The latest video released by Boko Haram, thought to have probably been shot in the forests of north-east Nigeria, the shows about 130 girls in black and grey full-length hijabs sitting amid semi-arid scrubland, reciting verses from the Quran and holding their hands aloft in prayer.

In one segment, Shekau claims that the girls, who are mainly Christians, have converted to Islam. In another, a girl in her early teens looks fearful as an unseen interviewer asks her to explain her conversion.

“The reason why I became a Muslim is because the path we are on is not the right path,” she says. “We should enter the right path so that Allah will be happy with us.”

The video was condemned by parents of the kidnapped girls, with one father telling The Telegraph uk that he would rather his daughter lost her life than see her used in a prisoner exchange or forcibly converted to Islam.

“I am not really interested in what Boko Haram’s demands are,” said the father, whose identity the Telegraph is withholding in order to avoid compromising his daughter’s safety. “My daughter is a Christian, she will never change.
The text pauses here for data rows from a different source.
## single-layer phosphorene contacted by Ti(0001)
ML-r2SCAN+rVV10 results
Wad (unrelaxed): 5.78 J/m^2

## monolayer MoSSe (S side down) on Td-WTe2
ML-r2SCAN+rVV10 results
Wad (unrelaxed): 0.28 J/m^2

- amorphous SixHf1−xO2 (x = 0.7) on an indium arsenide substrate: ML-r2SCAN with hybrid band edges (remark: a learned potential made the glass; this method failed a lab check) ΔE_c (Si0.7Hf0.3O2 relative to InAs) 4.7 eV
- amorphous Hf0.8Al0.2O1.9 on a 4H-SiC substrate: ML-r2SCAN with hybrid band edges (remark: a learned potential made the glass; this method failed a lab check) ΔE_c (Hf0.8Al0.2O1.9 relative to 4H-SiC) 1.0 eV
- amorphous Y0.6Dy0.4O1.5 on a gallium nitride substrate: ML-r2SCAN with hybrid band edges (remark: a learned potential made the glass; this method failed a lab check; 4f levels left out) ΔE_c (Y0.6Dy0.4O1.5 relative to GaN) 1.3 eV
- amorphous Si0.9Nb0.1O2.05 on InGaAs2: ML-r2SCAN with hybrid band edges (remark: a learned potential made the glass; this method failed a lab check) ΔE_c (Si0.9Nb0.1O2.05 relative to InGaAs2) 3.6 eV
- amorphous Si0.9Al0.1O1.67N0.19 on GaN: ML-r2SCAN with hybrid band edges (remark: a learned potential made the glass; this method failed a lab check) ΔE_c (Si0.9Al0.1O1.67N0.19 relative to GaN) 3.8 eV
- amorphous NbO1.82N0.45 on a gallium nitride substrate: ML-r2SCAN with hybrid band edges (remark: a learned potential made the glass; this method failed a lab check) ΔE_c (Nb1O1.82N0.45 relative to GaN) 0.4 eV
- amorphous Si0.8Er0.2O1.9 on Ge: ML-r2SCAN with hybrid band edges (remark: a learned potential made the glass; this method failed a lab check; 4f levels left out) ΔE_c (Si0.8Er0.2O1.9 relative to Ge) 4.0 eV
- amorphous dysprosium oxide on a single-layer tungsten diselenide substrate: ML-r2SCAN with hybrid band edges (remark: a learned potential made the glass; this method failed a lab check; 4f levels left out) ΔE_c (Dy2O3 relative to WSe2) 2.5 eV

Approximate values from a learned model:

When Ca₅Al₁₃Zn₆Ga₃ in R3̄m is calculated with ML-r²SCAN, the predicted band gap is 0.00 eV.
We ran ML-r²SCAN on strontium zinc oxysulfide (SrZnOS) in Cmc2₁ and found that its predicted band gap is 3.05 eV.
When K₄ZnMnV₄Se₁₄ in P4̄ is calculated with ML-r2SCAN+U, the predicted band gap is 0.98 eV.
We ran ML-r²SCAN on Sc2S3 in P63/m and found that its predicted band gap is 1.67 eV.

Estimates, from a fitted model

Columns: ML-estimated thermal conductivity κ [W/m·K]; ML-estimated bulk modulus [GPa]; ML-estimated volume per atom [Å³]
Bi2Cd2Ba 1.20, 36.8, 32
Mn3Ge2Se6 2.73, 37.6, 23
Hf3Zr3Sb4 6.7, 110, 22
Rb0.75K0.25IF4 0.66, 17.7, 19.1
Mn0.9499Bi0.0501 4.25, 116, 13.2
LiBr0.85I0.15 0.98, 24.8, 22
cobalt oxyfluoride 9.6, 83, 10.5
NbCu3Se0.09S3.91 3.77, 43.2, 20
AlCa3Sb3 (P2_1/c, no. 14) 1.53, 40.9, 30
Mn0.97Fe0.02Mg0.005C0.85N0.15O3 3.42, 97, 10.8
TmH3Cl6 1.12, 12.9, 22
ZrSbN 12.4, 113, 17.4
Ge0.96Ti0.04S2 3.44, 21.1, 25
Ge3Ni2 33.8, 135, 14.4
MoNiGaP3 7.3, 140, 15.0
Mg2Ge0.09Si0.91 4.82, 55, 21
Au2KSe3I (F-43m, no. 216) 0.465, 19.5, 29
NdB1.6Mn2.4 7.8, 118, 13.7
Hf2NiSe4 1.50, 74, 21
CeOIrSe2 2.03, 102, 19.1
KTm(TeO4)2 2.86, 83, 14.0
Sb3S8 1.77, 17.4, 25
EuSe0.85S0.15 2.26, 52, 29
CaNa2Si4O10 1.97, 66, 13.1
CuInTe0.84S1.16 (I-42d, no. 122) 3.05, 56, 24
Ag12Sb4S13 0.322, 27.3, 22
Tm6Ge2Pt6O25 3.24, 203, 11.6
ZnLaKTe3 (Cmcm, no. 63) 0.90, 20.1, 35
Mn3Al3As5 4.37, 56, 20
CsLaGe2O6 1.66, 60, 16.9
Pb0.58Sn0.42S 0.51, 41.1, 25
PdGeAs3 8.0, 84, 19.9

Within an ML model of a dielectric-dependent hybrid+SOC, the β-Al0.25In0.5Ga1.25O3/β-Al1.25In0.25Ga0.5O3 interface, pseudomorphic on β-AlIn0.25Ga0.75O3(010) (remark: this method failed a lab check) is found to have a conduction band offset of β-Al1.25In0.25Ga0.5O3 with respect to β-Al0.25In0.5Ga1.25O3 of 1.09 eV.

Within an ML model of a dielectric-dependent hybrid+SOC, the BaZrO3/Pb0.5Sr0.5HfO3 interface, pseudomorphic on BaZr0.75Sn0.25O3(001) (remark: this method failed a lab check) is found to have a conduction band offset of Sr0.5Pb0.5HfO3 with respect to BaZrO3 of 0.14 eV.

Estimates from a network trained on simulations.

ordered Cd0.75Zn0.25Te (P-43m, cubic), Zn-site Li (Li_{Zn}); ML-hybrid DFT (HSE06) (remark: further charges may be stable); (0/-) charge transition level above the VBM 0.06 eV
amorphous Se-Ga-Sb-Ge (21 at.% Ga, 12 at.% Sb and 7 at.% Ge, balance Se); an ML model of a learned potential; ρ 4.78 g/cc
Co6MnSi (Pmmm, orthorhombic), (201) slab; ML-DFT (r2SCAN); electron work function 4.73 eV
W, dilute Ge solute; ML-DFT (r2SCAN); impurity solution energy relative to its pure element 1.20 eV
Rb2PtH6 (Fm-3m, cubic); ML-DFT (r2SCAN); estimated band gap 4.40 eV
NbSi on amorphous SiO2; ML-DFT (r2SCAN) (remark: a learned potential made the glass; this method failed a lab check); effective work function 4.23 eV
amorphous SiCaON (21.7 at.% Si, 19.2 at.% Ca, 52 at.% O and 7.1 at.% N); ML-DFT (r2SCAN) (remark: a learned potential made the glass); static relative permittivity εr 9.3
CdCaSe2 (Pna21, orthorhombic), Cd-site Na (Na_{Cd}), optimal growth conditions for forming the defect; ML-r2SCAN with HSE06 band edges (remark: further charges may be stable); defect formation energy at mid-gap 0.52 eV
LaAl3C2 (Pmn21, orthorhombic); ML-DFT (r2SCAN); formation energy per atom -0.33 eV per atom
P63/mmc InGaO3(0001) on P3121 Se(10-10); ML-r2SCAN+rVV10 with HSE06 band edges; valence-band offset (InGaO3 minus Se) -2.40 eV
monoclinic La2Si2O7 (011)/InSe (0001) [P63/mmc] interface; ML-r2SCAN+rVV10 (remark: this method failed a lab check); work of separation 0.30 J m⁻²
Mg2NiCu2 (Cmcm, orthorhombic), (041) slab; ML-RPBE; E_ads(N) from RPBE 0.01 eV
Y2Sc6Al4Ga3CuNi3 (Pmc21, orthorhombic); ML-DFT (r2SCAN); estimated band gap 0.00 eV
WSi2/β-Ga2O3 (-201) interface; ML-r2SCAN with HSE06 band edges (remark: this method failed a lab check); Schottky barrier height for electrons -0.05 eV
1L GaS supported on Ta2Se; ML-r2SCAN+rVV10; energy per unit area to separate the interface into unrelaxed slabs 0.28 J m⁻²
CuZnAlSe3 (C2221, orthorhombic), (110) slab; ML-r2SCAN+rVV10; surface energy σ 0.58 J m⁻²
hexagonal GaS (0001)/rhombohedral ZnPdF6 (01-12) interface; ML-r2SCAN+rVV10 with HSE06 band edges; valence-band offset (GaS minus ZnPdF6) 3.37 eV
Cs8NaAu6 (R-3, rhombohedral); ML-DFT (r2SCAN); estimated band gap 0.00 eV
GdSc6Ni8Bi2Pd (P1, triclinic); ML-DFT (r2SCAN); ωp 2.39 eV
Zn2Ti3SbO8 (R-3m, rhombohedral), (01-12) slab; an ML model of the study of adsorption in HSE06+D4 (starting from r2SCAN's structures); HSE06+D4 adsorption energy of hydrogen -0.33 eV
ZnSe/AlP0.0625As0.9375 interface on a (001) In0.125Al0.875As substrate; ML-HSE06 with spin–orbit coupling (remark: this method failed a lab check); valence-band offset (ZnSe minus AlAs0.9375P0.0625) -0.42 eV
GaPt4Si4 (I422, tetragonal); ML-DFT (r2SCAN); formation energy per atom -0.52 eV per atom
Tl4MnSn2Se7 (Cc); ML-r2SCAN+rVV10; average electron effective mass 0.59 mₑ
PtAgIn4 (P4/mmm); ML-DFT (r2SCAN); ωp 7.26 eV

I would rather she died as a princess than convert to Islam.

“I don’t want a prisoner exchange either – our daughters are not prisoners, and they should not be exchanged for anyone. Let the government try to rescue them. If they have a prisoner exchange, that will look like the government is giving into Boko Haram, and it will just encourage them to take more hostages. They will never stop.”

The girls, thought to number up around 220 in all, were abducted from a boarding school in the remote town of Chibok in north-east Nigeria on April 14.

On Monday night, parents in the area were trying to turn on a generator, hoping they can watch the video and identify their daughters. As they did so, the father who had earlier said he had no wish for a prisoner swap appeared to have second thoughts. “I have changed my mind,” he said. “Anything to get my daughter back.”

But Shehu Sani, a Nigerian civil rights activist who carried out face-to-face peace talks with Boko Haram two years ago, urged the government to press ahead with a prisoner exchange “while the window is open”.

“These insurgents fall into three categories. We have the high-ranking ones, their foot soldiers, and then thirdly their families, some of whom have been put in jail by the security forces as a way of exerting emotional pressure,” he said. “The government should release the last category in exchange for these girls.

He said that no prisoner exchanges had ever been done in the past, but pointed out that Boko Haram had freed many of their comrades during attacks on the Nigerian government’s poorly-guarded jails. In March, a number were sprung from Giwa Barracks, a military prison in the north-east city of Maiduguri, after an attack by hundreds of Boko Haram fighters.